From the READ_PARQUET page, list every parameter in the parameter table whose supported input type is TEXT.
____ Quoted passage
READ_PARQUET

A table-valued function (TVF) that reads data from Parquet files stored in Amazon S3. The function can use either a location object (recommended) or direct credentials to access the data. READ_PARQUET returns a table with data from the specified Parquet file.

Syntax

-- Using location object (recommended)
READ_PARQUET (
  LOCATION => location_name
)
|
-- Using static credentials
READ_PARQUET (
  URL => <file_url>
  [, AWS_ACCESS_KEY_ID => <aws_access_key_id>]
  [, AWS_SECRET_ACCESS_KEY => <aws_secret_access_key>]
  [, AWS_SESSION_TOKEN => <aws_session_token>]
  [, AWS_ROLE_ARN => <aws_role_arn>]
  [, AWS_ROLE_EXTERNAL_ID => <aws_role_external_id>]
)

Parameters

Parameter Description Supported input types
LOCATION The name of a location object that contains the Amazon S3 URL and credentials. Firebolt recommends using LOCATION to store credentials for authentication. See CREATE LOCATION for details. IDENTIFIER
URL The location of the Amazon S3 bucket containing your files. The expected format is s3://{bucket_name}/{full_file_path_glob_pattern}. TEXT
AWS_ACCESS_KEY_ID The AWS access key ID. TEXT
AWS_SECRET_ACCESS_KEY The AWS secret access key. TEXT
AWS_SESSION_TOKEN The AWS session token. TEXT
AWS_ROLE_ARN The AWS role ARN. TEXT
AWS_ROLE_EXTERNAL_ID The AWS role external ID. TEXT
  • When using static credentials:
    • The URL can be passed as either the first positional parameter or a named parameter
    • If you provide either AWS_ACCESS_KEY_ID or AWS_SECRET_ACCESS_KEY, you must provide both
    • Providing an AWS session token is optional
    • Credentials are not required for accessing public buckets

Return Type

The result is a table with data from the Parquet files. Columns are read and parsed using their inferred data types.

Best practice

Firebolt recommends using a LOCATION object to store credentials for authentication.

Examples

Example

The following code example reads the first 5 rows from a Parquet file using a LOCATION object to store credentials for authentication:

SELECT * 
FROM READ_PARQUET(
    LOCATION => my_location
) 
LIMIT 5;

Example

The following code example reads the first 5 rows from a Parquet file using static credentials for authentication:

SELECT * 
FROM READ_PARQUET(
    URL => 's3://firebolt-publishing-public/help_center_assets/firebolt_sample_dataset/playstats/TournamentID=92/cc2a2a0b4e8b4fb39abf20a956e7cc3e-0.parquet'
)
________
____ Data shown
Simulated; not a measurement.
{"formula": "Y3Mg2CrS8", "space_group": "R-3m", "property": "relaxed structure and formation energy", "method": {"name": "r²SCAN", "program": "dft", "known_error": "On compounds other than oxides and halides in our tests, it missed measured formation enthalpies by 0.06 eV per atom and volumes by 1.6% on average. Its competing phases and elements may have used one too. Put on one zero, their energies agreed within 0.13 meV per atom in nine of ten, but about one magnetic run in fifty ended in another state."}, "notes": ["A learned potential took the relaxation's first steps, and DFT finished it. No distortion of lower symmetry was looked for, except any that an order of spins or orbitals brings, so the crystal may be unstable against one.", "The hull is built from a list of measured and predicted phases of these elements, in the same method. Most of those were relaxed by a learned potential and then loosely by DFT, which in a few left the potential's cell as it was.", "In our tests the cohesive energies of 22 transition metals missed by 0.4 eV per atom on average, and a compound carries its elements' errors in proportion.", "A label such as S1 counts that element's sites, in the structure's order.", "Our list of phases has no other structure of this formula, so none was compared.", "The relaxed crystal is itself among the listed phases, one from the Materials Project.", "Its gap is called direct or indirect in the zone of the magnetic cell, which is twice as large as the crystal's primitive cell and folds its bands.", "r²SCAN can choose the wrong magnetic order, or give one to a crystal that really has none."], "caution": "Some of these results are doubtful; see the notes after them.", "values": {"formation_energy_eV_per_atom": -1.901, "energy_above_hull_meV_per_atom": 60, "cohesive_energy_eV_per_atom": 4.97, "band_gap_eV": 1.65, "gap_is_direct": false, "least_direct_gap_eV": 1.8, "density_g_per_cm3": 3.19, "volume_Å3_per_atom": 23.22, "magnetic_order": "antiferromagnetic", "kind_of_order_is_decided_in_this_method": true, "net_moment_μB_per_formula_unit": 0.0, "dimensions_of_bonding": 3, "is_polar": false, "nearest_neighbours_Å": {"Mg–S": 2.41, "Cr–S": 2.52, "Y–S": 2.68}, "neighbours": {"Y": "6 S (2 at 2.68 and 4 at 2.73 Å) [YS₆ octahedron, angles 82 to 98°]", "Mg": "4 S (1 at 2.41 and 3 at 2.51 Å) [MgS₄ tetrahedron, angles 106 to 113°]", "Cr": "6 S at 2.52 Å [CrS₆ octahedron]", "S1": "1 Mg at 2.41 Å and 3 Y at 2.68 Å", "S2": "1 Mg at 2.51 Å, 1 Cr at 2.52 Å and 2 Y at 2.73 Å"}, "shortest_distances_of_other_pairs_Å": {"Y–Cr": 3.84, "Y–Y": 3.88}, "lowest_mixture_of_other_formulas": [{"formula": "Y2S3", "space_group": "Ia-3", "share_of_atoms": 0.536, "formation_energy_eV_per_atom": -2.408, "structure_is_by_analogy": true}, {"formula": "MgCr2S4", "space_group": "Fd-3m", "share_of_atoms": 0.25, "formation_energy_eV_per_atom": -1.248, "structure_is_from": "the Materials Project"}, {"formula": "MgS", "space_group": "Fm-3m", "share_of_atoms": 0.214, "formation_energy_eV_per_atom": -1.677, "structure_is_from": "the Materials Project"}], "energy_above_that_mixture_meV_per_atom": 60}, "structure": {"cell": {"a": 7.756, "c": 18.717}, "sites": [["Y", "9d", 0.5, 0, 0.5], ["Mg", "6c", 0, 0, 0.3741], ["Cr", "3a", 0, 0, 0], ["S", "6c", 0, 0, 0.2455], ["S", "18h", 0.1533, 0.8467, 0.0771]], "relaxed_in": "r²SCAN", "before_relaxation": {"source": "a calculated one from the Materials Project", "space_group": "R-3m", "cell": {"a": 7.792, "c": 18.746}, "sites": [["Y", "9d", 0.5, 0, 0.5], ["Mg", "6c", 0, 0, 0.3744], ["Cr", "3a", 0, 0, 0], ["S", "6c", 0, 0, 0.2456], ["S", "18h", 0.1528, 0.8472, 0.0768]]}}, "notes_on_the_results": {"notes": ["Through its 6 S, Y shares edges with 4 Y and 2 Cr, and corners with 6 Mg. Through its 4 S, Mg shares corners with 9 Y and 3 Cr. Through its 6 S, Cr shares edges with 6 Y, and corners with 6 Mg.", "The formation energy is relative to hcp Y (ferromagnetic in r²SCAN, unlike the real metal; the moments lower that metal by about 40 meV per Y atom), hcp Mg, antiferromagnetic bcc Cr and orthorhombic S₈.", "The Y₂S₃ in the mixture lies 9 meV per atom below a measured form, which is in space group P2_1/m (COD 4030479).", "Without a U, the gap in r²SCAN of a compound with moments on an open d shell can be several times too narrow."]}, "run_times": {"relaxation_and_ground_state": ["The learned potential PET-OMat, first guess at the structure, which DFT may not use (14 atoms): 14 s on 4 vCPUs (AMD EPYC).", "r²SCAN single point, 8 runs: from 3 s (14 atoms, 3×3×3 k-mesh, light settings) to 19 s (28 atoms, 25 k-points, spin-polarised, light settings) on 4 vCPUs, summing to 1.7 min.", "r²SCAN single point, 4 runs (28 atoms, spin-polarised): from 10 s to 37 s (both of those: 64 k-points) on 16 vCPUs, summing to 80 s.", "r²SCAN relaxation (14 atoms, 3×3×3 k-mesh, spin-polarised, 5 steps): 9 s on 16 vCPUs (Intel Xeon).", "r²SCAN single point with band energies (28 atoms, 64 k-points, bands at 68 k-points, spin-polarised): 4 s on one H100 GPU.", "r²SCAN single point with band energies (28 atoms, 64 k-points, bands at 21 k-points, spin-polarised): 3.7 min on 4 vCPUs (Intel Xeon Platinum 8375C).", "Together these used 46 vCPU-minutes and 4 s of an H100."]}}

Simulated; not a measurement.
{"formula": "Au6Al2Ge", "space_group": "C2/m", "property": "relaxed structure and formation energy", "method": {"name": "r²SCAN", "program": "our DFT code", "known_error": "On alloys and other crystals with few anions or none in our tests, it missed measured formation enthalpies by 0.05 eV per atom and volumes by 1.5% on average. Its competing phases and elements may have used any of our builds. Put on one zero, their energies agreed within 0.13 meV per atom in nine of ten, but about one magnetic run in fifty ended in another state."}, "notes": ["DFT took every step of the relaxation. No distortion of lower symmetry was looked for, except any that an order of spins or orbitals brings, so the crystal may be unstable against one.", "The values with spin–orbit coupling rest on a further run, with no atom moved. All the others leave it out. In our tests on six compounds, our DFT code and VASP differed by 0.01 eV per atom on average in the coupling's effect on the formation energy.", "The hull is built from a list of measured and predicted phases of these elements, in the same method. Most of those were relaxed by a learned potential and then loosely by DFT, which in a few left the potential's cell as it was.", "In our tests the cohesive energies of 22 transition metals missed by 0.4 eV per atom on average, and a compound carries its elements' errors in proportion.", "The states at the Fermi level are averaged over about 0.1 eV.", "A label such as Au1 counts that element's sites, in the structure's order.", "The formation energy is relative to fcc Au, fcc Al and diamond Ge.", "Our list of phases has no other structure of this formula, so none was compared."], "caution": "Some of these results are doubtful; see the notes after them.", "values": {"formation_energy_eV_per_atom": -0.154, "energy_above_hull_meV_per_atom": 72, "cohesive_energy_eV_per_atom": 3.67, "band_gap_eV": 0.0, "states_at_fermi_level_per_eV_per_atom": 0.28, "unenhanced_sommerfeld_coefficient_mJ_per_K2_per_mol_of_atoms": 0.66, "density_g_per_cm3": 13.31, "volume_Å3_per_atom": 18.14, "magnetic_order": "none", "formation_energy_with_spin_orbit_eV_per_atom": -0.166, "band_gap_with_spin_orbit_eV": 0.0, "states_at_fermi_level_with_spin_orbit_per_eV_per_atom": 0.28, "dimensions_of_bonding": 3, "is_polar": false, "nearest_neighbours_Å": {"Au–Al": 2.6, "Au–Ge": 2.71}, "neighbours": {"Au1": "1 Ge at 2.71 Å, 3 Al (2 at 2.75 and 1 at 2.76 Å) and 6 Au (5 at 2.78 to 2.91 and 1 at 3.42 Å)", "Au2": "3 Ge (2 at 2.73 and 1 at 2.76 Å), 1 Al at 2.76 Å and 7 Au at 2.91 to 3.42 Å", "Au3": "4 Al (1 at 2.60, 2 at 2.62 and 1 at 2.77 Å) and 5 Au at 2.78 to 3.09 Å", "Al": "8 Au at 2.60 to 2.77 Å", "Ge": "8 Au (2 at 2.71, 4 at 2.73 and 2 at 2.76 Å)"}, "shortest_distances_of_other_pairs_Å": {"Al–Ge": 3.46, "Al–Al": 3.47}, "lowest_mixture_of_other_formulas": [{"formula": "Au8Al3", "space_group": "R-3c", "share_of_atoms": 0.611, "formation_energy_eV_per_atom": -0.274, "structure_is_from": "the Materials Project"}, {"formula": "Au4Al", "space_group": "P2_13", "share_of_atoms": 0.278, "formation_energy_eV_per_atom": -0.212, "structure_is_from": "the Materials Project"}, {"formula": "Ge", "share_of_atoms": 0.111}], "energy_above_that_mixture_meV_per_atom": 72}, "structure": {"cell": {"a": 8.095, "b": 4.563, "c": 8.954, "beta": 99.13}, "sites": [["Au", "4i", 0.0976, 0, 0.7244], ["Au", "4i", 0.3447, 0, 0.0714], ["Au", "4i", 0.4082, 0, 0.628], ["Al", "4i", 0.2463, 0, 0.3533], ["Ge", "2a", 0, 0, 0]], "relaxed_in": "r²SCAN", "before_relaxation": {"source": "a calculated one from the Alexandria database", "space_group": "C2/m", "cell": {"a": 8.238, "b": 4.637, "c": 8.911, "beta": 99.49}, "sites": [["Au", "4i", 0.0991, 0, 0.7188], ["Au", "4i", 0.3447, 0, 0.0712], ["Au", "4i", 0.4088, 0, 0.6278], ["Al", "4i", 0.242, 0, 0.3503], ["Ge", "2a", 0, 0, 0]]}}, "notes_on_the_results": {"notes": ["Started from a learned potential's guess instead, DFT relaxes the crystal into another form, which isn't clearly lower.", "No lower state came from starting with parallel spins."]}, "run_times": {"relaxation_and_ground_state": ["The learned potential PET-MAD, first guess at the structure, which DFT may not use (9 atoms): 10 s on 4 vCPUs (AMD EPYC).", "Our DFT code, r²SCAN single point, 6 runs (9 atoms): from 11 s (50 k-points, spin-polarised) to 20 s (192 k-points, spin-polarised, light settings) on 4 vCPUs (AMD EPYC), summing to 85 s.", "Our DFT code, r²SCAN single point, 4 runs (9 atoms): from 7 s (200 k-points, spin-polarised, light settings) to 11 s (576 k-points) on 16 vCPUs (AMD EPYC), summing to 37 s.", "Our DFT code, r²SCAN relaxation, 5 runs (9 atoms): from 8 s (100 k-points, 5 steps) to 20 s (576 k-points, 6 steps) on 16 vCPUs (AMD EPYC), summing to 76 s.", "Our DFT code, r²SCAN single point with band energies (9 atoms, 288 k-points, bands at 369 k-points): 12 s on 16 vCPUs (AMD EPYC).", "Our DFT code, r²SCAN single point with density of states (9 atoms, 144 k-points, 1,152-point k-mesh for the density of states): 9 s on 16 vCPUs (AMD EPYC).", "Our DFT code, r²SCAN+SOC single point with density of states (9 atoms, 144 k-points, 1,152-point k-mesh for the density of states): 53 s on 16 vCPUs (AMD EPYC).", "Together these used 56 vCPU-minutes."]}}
________
Exercise solution
- URL
- AWS_ACCESS_KEY_ID
- AWS_SECRET_ACCESS_KEY
- AWS_SESSION_TOKEN
- AWS_ROLE_ARN
- AWS_ROLE_EXTERNAL_ID